The trail is degrading by the minute.  Each tire that rolls through the muck acts like a blender, sucking water from the puddles and churning it into the surrounding soil to form an inky batter. The mud tugs at my tires, stealing precious momentum.  I approach and pass a few riders, then settle in on the subtle crests and troughs of the trail, keeping the cranks moving and finding space between islands of rock.

It isn't long before I sense a rider on my ass, or so it seems.  I ask him if he wants to pass.  No response.  A minute passes. I ask again. No response. I ride a little further, and still I hear him behind me, closer this time, I think.  I ask again, and he responds in a frustrated tone, "I'll let you know if I need to pass."   Okay, asshole, have it your way, even if that means pulling my rear tire out of the new gap between your front teeth on the next descent.  I just ain't that fast headed downhill on a fixie.

About five minutes later, I negotiate a tricky section of rocks that are like talons, squeezing the trail edges together so that only a narrow slot remains.  Seconds later, I hear the silverware-set-down-a-flight-of-stairs jangle of sound that announces the spectacular yard-sale of the uptight rider behind me.  Karma, baby.  I call out amid the glow of shadenfreude, asking if he's okay.  No response.  I press my luck again, and this time he replies, "Yeah, I'm fine...thanks, man!"  Huh, change of heart.  I roll on, putting some much-needed distance between us.

A quarter mile later, Karma returns, ponders the previous event, weighs the cause and effect, the action and reaction, the crime and the punishment, and decides to make an adjustment to the cosmic balance.  On a curve hidden from me by a cluster of branches and the limits of a bar-mounted light, I come around too wide, and overcorrect by leaning the bike and jerking on the handlebar.  My front tire washes out in the parfait of mud and pebbles that signals the boundaries of a weak stream.  The bike follows the tire and I follow the bike.  It's not a bad spill, by any definition.  A little trail rash, a flush of embarrassment, and I'm back up and rolling again.  

I cross the shallow stream—hardly more than a trickle, really—and immediately there's a problem.  Something feels off, and in the darkness I'm certain the impact has twisted my stem to the right.  I dismount and check out the controls.  But all is as it should be.  I remount and try to ignore the odd feeling, to make sense of the dubious feedback that reaches me through cromoly conduits.  It's a proprioceptive glitch; a stutter in the flow of nerve impulses that has me questioning the relative position of my hands, the handlebar, and the track the bike takes as I pedal on.
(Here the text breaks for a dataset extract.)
Approximate values from a learned model for known or invented materials.

Ta3Re on amorphous HfSiO4 | ML-r²SCAN (remark: a learned potential made the glass; this method failed a lab check) | effective work function 4.14 eV
Nb14V8P2Au9S44 [P4/mmm] | ML-r²SCAN | formation energy -0.97 eV/atom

Eventually it disappears, and my confidence returns.

The parts of my brain not busy keeping me awake, upright, and moving safely ahead now split the duties of intermittently reminding me that this lap is passing slowly and making sure that "New Pleasure" plays on an endless neural loop in the stadium of my skull.

In the distance, a rider appears, disappears, then reappears as the snaky path my light takes falls in synch briefly with the spectral figure slaloming through the woods ahead. I catch up, and see that it's a chick. She has on a particular outfit for the race. I find out later that she's one of a handful of female racers known as the Live Dirty Girls. Like her teammates, she is dressed à la gamine; in pleated skirt (pink, plaid), black sleeveless top, and white knee-socks, to be precise. Her petite body enhances the illusion. In the grainy circle of light that opens the darkness ahead, I find her image refreshing and energizing, a welcome bit of whimsy amid the dark lumps that sprout from the trail like massive fungi.  She rides with skill, taking the downhills with the kind of confidence that suggests she might have designed the course.   We talk as we ride, and I find out she is one-half of a duo team. I have the opportunity to pass her with each climb, but I hang in behind her instead, talking and riding and mirroring her good moves. She's setting a decent pace and would likely catch me at each downhill anyway. We ride maybe two miles together, and near the end of the lap, I pass her with an effort.

Within the last half-mile of every lap at any race my energy seems to build with every turn of the crank. This lap is no exception. After the last rocky drop-off, where the trail begins to mellow in anticipation of the finish, I lay it down, building enough momentum to climb the ramp seated and at a good clip. I crest, pass over the section where the trail bends back on itself, then relax my legs and let the cranks take over on the descent. A quick arc left at the bottom through loose rock and dirt, around and under the ramp, and I'm through the gate. I locate the baton, hand it over like it's kryptonite, and send The Kid off to war on his third lap. My time is not good, but it's good enough. It's 1:20 in the morning, Sunday.

8:53 a.m., Sunday:

I finish my third and final lap, coming in with just enough time left in the race that, if The Kid and the Outlaw ride true to form, Rick will head out for a fourth lap. It's an evil move, but not one I pursued with malice. I used it only as motivation to keep me moving through my lap. I know where we stand, I know there's no hope for a first-place finish, and also no need to pile up laps to secure second place. We're done, pretty much, as long as Joe and Dan complete their laps in a decent time. I'm done, regardless. Beer time.4

We end up taking Second Place—as the Outlaw had predicted—in a three-team category, Single Speed and Rigid. Or, as someone else pointed out, first place in the unofficial Fixed and Rigid class.

Death or glory, indeed.

All photos by D. Ross, except photos 1 and 12, stolen from R. Deleyos and T. Baur, respectively and respectfully. Special thanks to Jojo and Donna for support above and beyond the call of duty. We couldn't have pulled it off without you. And uber props go out to Team "The Wild Bunch," who dug down deep and gave it everything they had to pull off a second place finish in the Women's Sport class. Belated congrats, ladies!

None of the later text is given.